● Task objective: The number of lines in the entries below holding the word "ionization" is all that is needed here.

● The data:

First-principles data

1. wurtzite BeO [P63mc]: r²SCAN+rVV10 volume per atom 6.8 Å^3/atom [measured: volume 6.90 Å³/atom (diffraction)]
2. Mo3P7 [Im-3m]: r²SCAN calculated density 5.52 g/cm^3, E_coh 4.38 eV per atom, total DOS at the Fermi energy 0.287 per eV per atom
3. Si (top layer: 28.5 nm, [P] = 3.1×10¹⁹ cm⁻³, substrate: [B] = 2×10¹⁷ cm⁻³, anneal: 0.028 s at 1250 °C): r²SCAN solubility by mass action in a pair-diffusion simulation active dopant concentration at the surface 3.06 10¹⁹ cm⁻³
4. TiO(SO4) [C2/c], (110) surface plane: r²SCAN+rVV10 ionization potential 9.23 eV
5. zeolitic BPO4 (framework code ATS, P = 3 bar, T = 412 K), N2 containing 5% Cl2, depressurized to 0.02 bar: our DFT code (PBE-D4) working capacity Δq 0.583 mmol/g
6. GaOCl [Pca21]: HSE calculated minimum vertical gap between the valence and conduction bands 4.34 eV
7. CaAgP3O9 [P-1]: r²SCAN self-trapped hole (STH) binding energy 1.08 eV, self-trapped hole level depth 2.29 eV
8. SrIF [P4/nmm]: vdW-DF3-opt2 net magnetic moment μ 0.00 μB/atom
9. Ca2NiMnO6 [R3]: r²SCAN+U (remark: the magnetic order is undecided) largest site-resolved magnetic moment 2.63 μ_B, magnetization 0.31 T, min(E_non-FM) − E_FM 0.0 meV per magnetic atom
10. Li2SrMo2N4 [R-3m]: r²SCAN net magnetic moment μ 0.00 μB/atom
11. WNiSi [Cmcm]: r²SCAN net magnetic moment μ 0.00 μB/atom
12. ThNi2Ge2 [I4/mmm]: r²SCAN calculated density 9.81 g/cm^3, E_compound − E_competing phases 21 meV atom⁻¹, E_coh 5.32 eV per atom, total DOS at the Fermi energy 0.50 per eV per atom
13. CaMn2O5 [C2/m]: r²SCAN+U calculated VBM–CBM gap 2.02 eV
14. LaThAu2 [Amm2]: r²SCAN calculated density 11.73 g/cm^3, E_compound − E_competing phases 17 meV atom⁻¹, E_coh 4.95 eV per atom, total DOS at the Fermi energy 0.85 per eV per atom
15. orthorhombic antiperovskite Ca3PN(001) surface: r²SCAN+rVV10 surface energy per unit area 1.03 J/m²
16. MgRh6As4 [P-6m2]: GGA-PBE calculated VBM–CBM gap 0.00 eV
17. KNaGdTaO5 [P4/nmm], interstitial oxygen (O_i): r²SCAN binding energy of a single interstitial O atom -0.55 eV, effective volume of one added oxygen atom 9.3 Å³, change in total cell magnetisation on addition of one oxygen atom 0.00 μ_B
18. Pt/Pd(111) at 250 °C and 10000 Pa: RPBE (remark: counted from water less hydrogen) energy of O* 1.41 eV
19. niccolite (NiAs): GGA-PBE ΔE_f -0.28 eV per atom [measured: formation enthalpy -72 kJ/mol (hexagonal, 298 K)]
20. BMe(CF3)(SMe), 300 °C: our DFT code (PBE-D3) ΔE of reaction on oxide -0.36 eV, log₁₀ S (selectivity for oxide) -0.58, log10 hole-coating exposure (Pa·s) 2.11, log10 of the fractional coverage of the slower surface -0.20
21. hexagonal Y2O2S [P-3m1], (01-11) surface: r²SCAN surface energy per unit area 0.81 J/m²
22. Pa3Bi [I4/mmm], (101) surface: r²SCAN+rVV10 workfunction 3.83 eV
23. H|Si2Ge1|H at −1.5% strain with 20×10¹² electrons per cm²: our DFT code (LDA, charged gate) electric-field-induced change in E_g -87 meV, capacitance-equivalent oxide thickness 1.64 nm
24. hurlbutite (CaBe2(PO4)2): r²SCAN volume per atom 10.9 Å^3/atom [measured: volume 10.93 Å³/atom (diffraction)]
25. B2 RuGa [Pm-3m]: GGA-PBE volume per atom 13.9 Å^3/atom [measured: volume 13.64 Å³/atom (diffraction)]
26. AgCuZnBr4 [Pc]: GGA-PBEsol volume per atom 26.7 Å^3/atom
27. WSiAs [C2/m]: r²SCAN+rVV10 ΔE_f -0.10 eV per atom
28. Si in Ge(001) at −4% strain under Bi at Δμ = −0.52 eV: our DFT code (r²SCAN) surface energy per unit area 0.955 J/m², mean surface stress ⟨f⟩ -0.929 N/m, distance to the nearest boundary in the phase diagram 0.096 eV, segregation energy E_seg 0.0986 eV
29. GaSb, doped with 10^18.85 cm⁻³ Zn, grown at 625 °C with anion share 1 and 10^−3 bar of hydrogen, annealed at 500 °C: VASP (PBEsol with hybrid band edges) log₁₀ of the free-hole density n_h in cm⁻³ 18.85, acceptor ionization energy E_A 0.0107 eV, log₁₀(solubility/cm⁻³) 20.45, chemical-potential supersaturation -0.725 eV
30. Th2N2Te [P-3m1], (01-11) surface: r²SCAN+rVV10 ionization potential 4.35 eV
31. TbThAl4 [F-43m]: r²SCAN ΔE_f -0.51 eV per atom
32. KRaAs [F-43m]: r²SCAN+rVV10 net magnetic moment μ 0.00 μB/atom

● Answer to this problem: 3